* [Document excerpt]:
The NYT had a very good piece on how government cutbacks in spending and employment have slowed the recovery. At one point it presents the view of Tyler Cowen, an economics professor at George Mason University, that:

"military contractors and personnel might be able to find new jobs with relative ease, because unemployment rates are fairly low for well-educated workers."

While workers with college degrees do have lower unemployment rates than less educated workers, the current unemployment rate is close to twice its pre-recession level.

Unemployment Rate for College Graduates

[Unemployment Rate for People With at Least a College Degree. Source: Bureau of Labor Statistics.]

 Source: Bureau of Labor Statistics.

 

Note: Typo corrected.

Comments (3)Add Comment
Cowen
written by Scot Johnson, February 27, 2013 6:56
Tyler Cowen's last name is spelled with an "e" not an "a".
Spelling
written by David, February 27, 2013 8:01
Tyler: what a maroon. Does he really think employers in this labor climate are going to pay a salary premium for experienced workers when the market is flooded with young graduates and when the employers can just import cheaper labor from abroad? Another 'expert'?

* [About this task]:
Using the excerpt on government cutbacks and unemployment, answer these questions briefly.
1. At which university is Tyler Cowen an economics professor?
2. How does the current unemployment rate for workers with college degrees compare with its pre-recession level?
3. On what date did Scot Johnson write the comment headed "Cowen"?

* [Collected data]:
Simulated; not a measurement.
{"property": "core-level binding energies and their shifts (XPS)", "surface": "bare Ge(100), with buckled dimers (p(2×2))", "species": "HfCl4 (hafnium tetrachloride), adsorbed whole. Its Hf is bonded to 1 Ge of the surface; 1 of its Cl is bonded to 1 Ge of the surface.", "structure_from": "r²SCAN+rVV10 in our DFT code relaxed it, after a search with a learned potential. It's the lowest structure found in which the adsorbate stays whole, and its reactions, which may lead lower, weren't searched for. In that functional it lies at -1.16 eV from the clean slab and the free adsorbate.", "series": ["Core levels after adsorption of compounds of Hf on bare Ge(100), with buckled dimers (p(2×2)), changing the ligands", "Core levels after adsorption of the compounds MCl4 on bare Ge(100), with buckled dimers (p(2×2)), changing the central atom M", "Core levels after adsorption of HfCl4 on the bare (100) faces of group IV, changing the crystal", "Core levels after adsorption of HfCl4 on Ge(100), changing how the surface is ended"], "slab": "The slab was cut from the bulk crystal, with 7 atomic layers and an H-capped back. The lowest 2 layers and their H are held. Here its cell has 56 Ge, 16 H, Hf and 4 Cl in all, on 1.28 nm², which makes 0.78 of the added species per nm². The p(2×2) buckling stands in for the real face's closely related c(4×2).", "definition": "A binding energy is the energy that takes one electron out of that atom's core shell, with the other electrons relaxed and the nuclei held, as in the main line of an X-ray photoelectron spectrum (XPS). It counts from the clean face's vacuum level, with the substrate's own lines held where they are on the clean face, as spectra are aligned in practice. A measured spectrum counts from the sample's Fermi level, and so lies several eV lower, so it's the distances between the lines here, the substrate's included, that compare with one. A shift is this line less the other, so that a positive one is a higher binding energy. Its initial-state part is the change in the depth of the shell's Kohn–Sham level without a hole, and its final-state part is the rest, which is negative where the hole is better screened. Satellites, multiplets and vibrations are left out.", "method": "Plane-wave PAW DFT in VASP 6.6.1, in r²SCAN, HSE06 and PBEsol, all on that one structure, with a cutoff of 450 eV, real-space projectors, Gaussian smearing of 0.05 eV, a shifted 2×2 mesh, and the Coulomb kernel cut off across the vacuum. The PAW files are Ge_d, H, Hf_sv_GW and Cl_GW. Each energy is the difference of two self-consistent total energies, with and without the hole (ΔSCF). The hole is spherical and has no spin, and the rest of the core is frozen. The runs have no spin. The electron leaves the slab. Our own classical correction turns the thin slab, with a hole in every cell, into a thick solid with one hole. It treats the hole as a charge in a layered dielectric (after Komsa and Pasquarello, Phys. Rev. Lett. 110, 095505, 2013), whose permittivity is the slab's own answer to a field in r²SCAN. With a hole the bands' fillings are held, with few or no empty bands, so VASP's warnings of too few bands and of their order are expected. The energy is minimised until a step gains under 3 meV, or for at most 16 steps (twice, if those still gain over 30), in PBEsol from the ground state's orbitals, and then in each other functional from the last one's. That aims at the state which grows out of the ground state, though where the hole pulls an empty level down, electrons can drift into it. Ge's 3d shell is in the valence, so a hole in its 3p shell stands in for one in 3d. HSE06 took one point of that mesh, plus r²SCAN's change from there to the whole mesh. Charges are Bader's, from critic2, and count the hole's own. They're only a rough guide to a shift, since a hole makes its atom's basin swell, and the border between two atoms of one element moves easily. So a species' gain of Bader electrons overstates what the hole draws from the slab, most of all where its atom is bonded to the surface. A bond here is a distance within about 0.4 Å of the sum of two covalent radii.", "scale": "The calculation gives only differences, so each functional is made to match one measured line of each element, which no shift depends on: Hf 4f7/2 at 14.2 eV from the Fermi level in hafnium (as given by the X-Ray Data Booklet), with HSE06 made to match r²SCAN on HfCl4 gas instead; Cl 2p3/2 at 207.39 eV in HCl gas (as given by Beach, 1985); Ge 3d5/2 at 36.85 eV in GeH4 gas (our estimate from the unresolved doublet's 36.9 eV in Perry and Jolly, 1973, on a later calibration).", "known_errors": "Our lab check was on bare and ended faces of Si, Ge, diamond and SiC, small organic molecules on Si and Ge, and bare III–V faces. r²SCAN missed 31 measured shifts between two lines of one element in one sample by 0.12 eV on average, or 25% of their mean size (HSE06 by 0.12 eV and PBEsol by 0.14 eV), and by 0.6 at most, and had the right sign in 24 of the 25 of 0.2 eV or more. It missed 6 distances between lines of unlike elements by 0.17 eV on average, or 0.06% (HSE06 by 0.16 eV and PBEsol by 0.24 eV), and by 0.3 at most. In a change of those from one species or surface to another it missed by 0.23 eV, or 25% of the changes' mean size. That met our own marks. It had no case like this one, with such a species on this sort of substrate, so these values' errors may be larger. A transition metal's own line in a compound is less sure: r²SCAN missed 6 measured shifts of Ti, Cr, Fe and Co between gases by 0.45 eV on average, or 18% (HSE06 by 0.30 eV). The scale of Hf is set in a metallic crystal, and carries over to other materials less well. On such scales r²SCAN's binding energies of gases were off from measurements by -0.1 to +0.1 eV for Sn, -1.2 to -0.3 eV for Ti, -1.1 to -0.3 eV for Cr, +0.3 to +0.4 eV for Fe and +0.2 to +0.9 eV for Co (at most 0.3%), and no other element was tested. A distance between such a line and another element's has that error too, and shifts between like compounds should be surer. In the tests by which we chose the PAW files, r²SCAN's shifts between molecules differed on average from those of all-electron PySCF, whose whole core relaxes, by 0.01 eV for Hf (0%; 3 molecules; 0.24 eV in the final-state part alone), 0.05 eV for Cl (2%; 7 molecules; 0.02 eV in the final-state part alone) and 0.10 eV for Ge (4%; 5 molecules; 0.10 eV in the final-state part alone). In tests on a few insulators and semiconductors, a line moved by 0.03 eV on average and 0.16 at most with the holes twice as far apart, at the same coverage (21 holes, in PBEsol); by 0.03 eV on average and 0.10 at most with a thicker slab (9 holes, in PBEsol); by 0.01 eV on average and 0.08 at most with a finer k-mesh (15 holes, in PBEsol); by 0.03 eV on average and 0.13 at most with a cutoff of 600 eV and exact projectors (9 holes, in r²SCAN). No shift of a surface species from a free molecule was checked against measurements, and such a one also has the error of the face's vacuum level. The lines are for this coverage, and include the field of the species in the other cells. In three PBEsol tests outside metals, a quarter of the coverage moved a line by 0.14 to 0.37 eV, or 14 to 27% of the species' change to the vacuum level. A line also depends on its structure: bonds 0.02 Å shorter moved one molecule's Hf 4f by 0.22 eV.", "substrate": {"about": "Its own lines are of a hole on one atom near the clean slab's middle, which is only 4 Å under its outermost atoms, moved by their initial-state shifts to the mean of that element's atoms there.", "binding_energy_eV": {"Ge 3d5/2": {"r²SCAN": 33.8, "HSE06": 33.82, "PBEsol": 33.82}}, "standard_deviation_of_those_atoms'_levels_in_r²SCAN_eV": {"Ge": 0.07}, "electronic_permittivity_in_the_slab's_middle_in_r²SCAN": 15.2, "change_of_the_vacuum_level_from_the_clean_face's_in_r²SCAN_eV": 0.45}, "lines": [{"line": "Hf 4f7/2", "atom": "Hf1", "which_is": "Hf in HfCl4, bonded to 4 Cl, and to Ge of the surface", "atoms_like_it_with_itself": 1, "bond_lengths_ang": {"Cl": [2.3, 2.39, 2.4, 2.48], "surface Ge": [2.72]}, "height_over_the_clean_face's_outermost_heavy_atom_ang": 1.9, "doubt": "Its energy was slow to settle, probably as electrons drifted into a level that the hole pulls down. So every functional's value may include some or all of that transfer, and a measured line may be split, or lie higher. In our tests most such lines moved by under 0.1 eV with the run's start or length, but some by up to about 1.", "binding_energy_eV": {"r²SCAN": 21.46, "HSE06": 21.4, "PBEsol": 21.08}, "shifts": [{"from": "free HfCl4's Hf bonded to 4 Cl", "eV": {"r²SCAN": -2.81, "HSE06": -2.86, "PBEsol": -2.81}, "initial-state_part_in_r²SCAN_eV": -0.46, "final-state_part_in_r²SCAN_eV": -2.35}], "in_r²SCAN": {"bader_charge_without_and_with_the_hole_e": [2.2, 2.01], "species'_gain_of_bader_electrons_with_the_hole": 0.64, "correction_for_the_hole's_images_already_included_eV": 2.53}}, {"line": "Cl 2p3/2", "atom": "Cl2", "which_is": "Cl in HfCl4, bonded to Hf, and to Ge of the surface", "atoms_like_it_with_itself": 1, "bond_lengths_ang": {"Hf": [2.48], "surface Ge": [2.52]}, "height_over_the_clean_face's_outermost_heavy_atom_ang": 1.7, "binding_energy_eV": {"r²SCAN": 204.09, "HSE06": 204.06, "PBEsol": 204.02}, "shifts": [{"from": "free HfCl4's Cl bonded to Hf", "eV": {"r²SCAN": -2.04, "HSE06": -2.09, "PBEsol": -2.11}, "initial-state_part_in_r²SCAN_eV": 0.19, "final-state_part_in_r²SCAN_eV": -2.23}], "in_r²SCAN": {"bader_charge_without_and_with_the_hole_e": [-0.61, 0.02], "species'_gain_of_bader_electrons_with_the_hole": 0.33, "correction_for_the_hole's_images_already_included_eV": 2.53}}, {"line": "Cl 2p3/2", "atom": "Cl3", "which_is": "Cl in HfCl4, bonded to Hf", "atoms_like_it_with_itself": 3, "bond_lengths_ang": {"Hf": [2.39]}, "height_over_the_clean_face's_outermost_heavy_atom_ang": 1.1, "binding_energy_eV": {"r²SCAN": 203.31, "HSE06": 203.29, "PBEsol": 203.3}, "shifts": [{"from": "free HfCl4's Cl bonded to Hf", "eV": {"r²SCAN": -2.82, "HSE06": -2.86, "PBEsol": -2.84}, "initial-state_part_in_r²SCAN_eV": -0.81, "final-state_part_in_r²SCAN_eV": -2.01}], "in_r²SCAN": {"bader_charge_without_and_with_the_hole_e": [-0.66, 0.02], "species'_gain_of_bader_electrons_with_the_hole": 0.22, "range_of_the_like_atoms'_initial-state_shifts_from_this_one_eV": [-0.02, 0.16], "correction_for_the_hole's_images_already_included_eV": 2.53}}, {"line": "Ge 3d5/2", "atom": "Ge4", "which_is": "surface Ge bonded to 3 Ge, and to Cl of the species", "atoms_like_it_with_itself": 1, "bond_lengths_ang": {"Ge": [2.48, 2.48, 2.58], "species Cl": [2.52]}, "height_over_the_clean_face's_outermost_heavy_atom_ang": -0.6, "binding_energy_eV": {"r²SCAN": 34.25, "HSE06": 34.35, "PBEsol": 34.21}, "shifts": [{"from": "the substrate's own line", "eV": {"r²SCAN": 0.45, "HSE06": 0.53, "PBEsol": 0.39}, "initial-state_part_in_r²SCAN_eV": 0.41, "final-state_part_in_r²SCAN_eV": 0.04}], "in_r²SCAN": {"bader_charge_without_and_with_the_hole_e": [0.21, -0.02], "correction_for_the_hole's_images_already_included_eV": 2.26}}, {"line": "Ge 3d5/2", "atom": "Ge5", "which_is": "surface Ge bonded to 3 Ge, and to Hf of the species", "atoms_like_it_with_itself": 1, "bond_lengths_ang": {"Ge": [2.45, 2.49, 2.51], "species Hf": [2.72]}, "height_over_the_clean_face's_outermost_heavy_atom_ang": -0.3, "binding_energy_eV": {"r²SCAN": 33.49, "HSE06": 33.57, "PBEsol": 33.53}, "shifts": [{"from": "the substrate's own line", "eV": {"r²SCAN": -0.31, "HSE06": -0.25, "PBEsol": -0.29}, "initial-state_part_in_r²SCAN_eV": -0.3, "final-state_part_in_r²SCAN_eV": -0.01}], "in_r²SCAN": {"bader_charge_without_and_with_the_hole_e": [-0.18, -0.47], "correction_for_the_hole's_images_already_included_eV": 2.28}}], "agreement_of_the_functionals": {"shifts_whose_sign_they_agree_on": 5, "shifts_whose_sign_they_disagree_on": 0, "their_mean_span": "0.07 eV, or 4% of the shifts' mean size"}, "clean_face's_top_atoms'_binding_energies_in_r²SCAN_eV": ["Ge bonded to 3 Ge, 0.0 Å deep: 33.29", "Ge bonded to 4 Ge, 1.6 Å deep: 33.65", "Ge bonded to 3 Ge, 0.8 Å deep: 33.86"], "structure": {"about": "In Å, with z along the outward normal. The atoms with lines are numbered, and the rest of the species and the slab's nearest atoms follow.", "cell_ang": [[11.313, 0.0, 0.0], [0.0, 11.313, 0.0], [0.0, 0.0, 24.0]], "atoms": ["Hf1 0.00 0.00 0.00", "Cl2 1.61 1.87 -0.20", "Cl3 -1.83 1.31 -0.80", "Ge4 2.47 1.18 -2.46", "Ge5 -0.58 -1.55 -2.16", "Cl -0.90 -0.42 2.08", "Cl 1.78 -1.59 0.19", "Ge -2.40 -2.42 -3.54", "Ge 0.41 0.30 -3.54", "Ge 3.36 3.26 -3.45", "Ge 1.19 -3.21 -2.71", "Ge 4.25 -0.58 -1.80", "Ge 1.85 -0.96 -5.08", "Ge 4.65 1.89 -5.04", "Ge 8.89 3.43 -3.48", "Ge 6.76 2.54 -2.69"]}, "run_times": ["the ground state of a slab in VASP, in PBEsol and then r²SCAN, with its answer to a field (77 atoms): 865 s on 16 vCPUs (AMD EPYC).", "the ground state of a slab in VASP, in PBEsol and then r²SCAN and then HSE06 (77 atoms): 2,680 s on 16 vCPUs (AMD EPYC).", "a core hole of a slab in VASP, in PBEsol and then r²SCAN, 5 runs (77 atoms): 589 to 889 s each on 16 vCPUs (AMD EPYC, Intel Xeon).", "a core hole of a slab in VASP, in PBEsol and then r²SCAN and then HSE06, 5 runs (77 atoms): 1,296 to 2,633 s each on 16 vCPUs (AMD EPYC)."]}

* [Solution to this problem]:
1. George Mason University.
2. It is close to twice its pre-recession level.
3. February 27, 2013.